The Junta's online content monitoring panel has announced it will seek cooperation from social media companies to block access in Thailand to Facebook pages, Line groups and YouTube videos deemed to have inappropriate content.

Special attention will be given to social media tools that could violate the lese majeste law and endanger national security.

The move is aimed at curbing content that defies the National Council for Peace and Order (NCPO)'s 12th, 17th, and 18th announcements. These orders stipulated that online operators must remove messages deemed as provocative, an incitement to violence, critical of military leaders, and likely to cause misunderstanding among the public or disturb peace and order. The junta's orders also made it clear that insulting the monarchy on social media was unacceptable.

The fact that the junta is seeking such cooperation, along with the outcry among Thailand's legion of Facebook users when the website briefly became unavailable on Wednesday, once again reflected the massive influence of social media on modern Thai society.

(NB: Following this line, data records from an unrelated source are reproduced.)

Machine-learning estimates, not calculations

According to estimated HSE06, a complex of a substitutional bismuth impurity and a substitutional oxygen impurity in silicon-I has a binding energy of the complex for Fermi energy at the conduction band edge (energy cost of separating the pair) of 1.92 eV. According to ML-predicted HSE06, a complex of arsenic at the silicon position and sulfur at the carbon position in 4H-silicon carbide has a binding energy of the complex for neutral defects (energy cost of separating the pair) of 1.05 eV.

Estimated by a model fitted to DFT

θ-aluminum oxide in C2/m, no. 12, diffusion of interstitial Co, +2 charge state
functional: ML-r2SCAN
migration barrier: 0.47 eV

According to the magazine Positioning, 28 million Thais (41.9 per cent of population) use Facebook. Out of that number, 85 per cent are active users.

Popular activities include posting images, checking-in to display location, posting links and making status updates.

The NCPO bans the use of social media to undertake political provocation. It is among the conditions for those summoned and subsequently freed by the NCPO.

After being released on Wednesday, United Front for Democracy Against Dictatorship (UDD) chairman Jatuporn Prompan posted the message that he had reached home safely and thanked his supporters for their moral support.

Aside from a picture of him and other UDD leaders being released he has not posted any more messages on Facebook.

UDD secretary-general Nuttawut Saikuar was not active on Facebook. His page was updated with posts in which others tagged him. However, many supporters sent him moral support via the page.

Likewise, ex-UDD leader Thida Tavonseth's page, which had been updated daily, has remained unaltered since a picture of the released UDD leaders was posted. There have been no posts since then.

Former Pheu Thai MP Woravat Auapinyakul became active for the first time since February 13 yesterday by posting a link to a video titled "A Giant Anaconda Swallows a Small Kid".

Over the weekend, pictures of Chitpas Kridakorn and fellow members of the People's Democratic Reform Committee (PDRC) reporting to the NCPO were accompanied by a note saying they had been posted by the administrator of her Facebook page. On Monday the posts no longer contained the note.

In the past few days, she has posted messages of support to Pattani residents and group photos of the PDRC leadership wearing soldier-style T-shirts celebrating PDRC leader Nataphol Teepsuwan's birthday together.

PDRC secretary-general Suthep Thaugsuban's page featured content similar to that of Chitpas, including pictures of him visiting victims of political violence.

The NCPO's Facebook page has not been active since May 22, the day of the coup. It displayed a message that it was not the official page of the NCPO but was set up for people who are interested in the council.

However, on Twitter, @ArmyPR_News has been very active in updating the NCPO's activities. After one week under the military administration, much of the heated debate on social media, especially Facebook, has died down.

Nevertheless, the junta should keep in mind that a total blockage of social media would not be a popular step.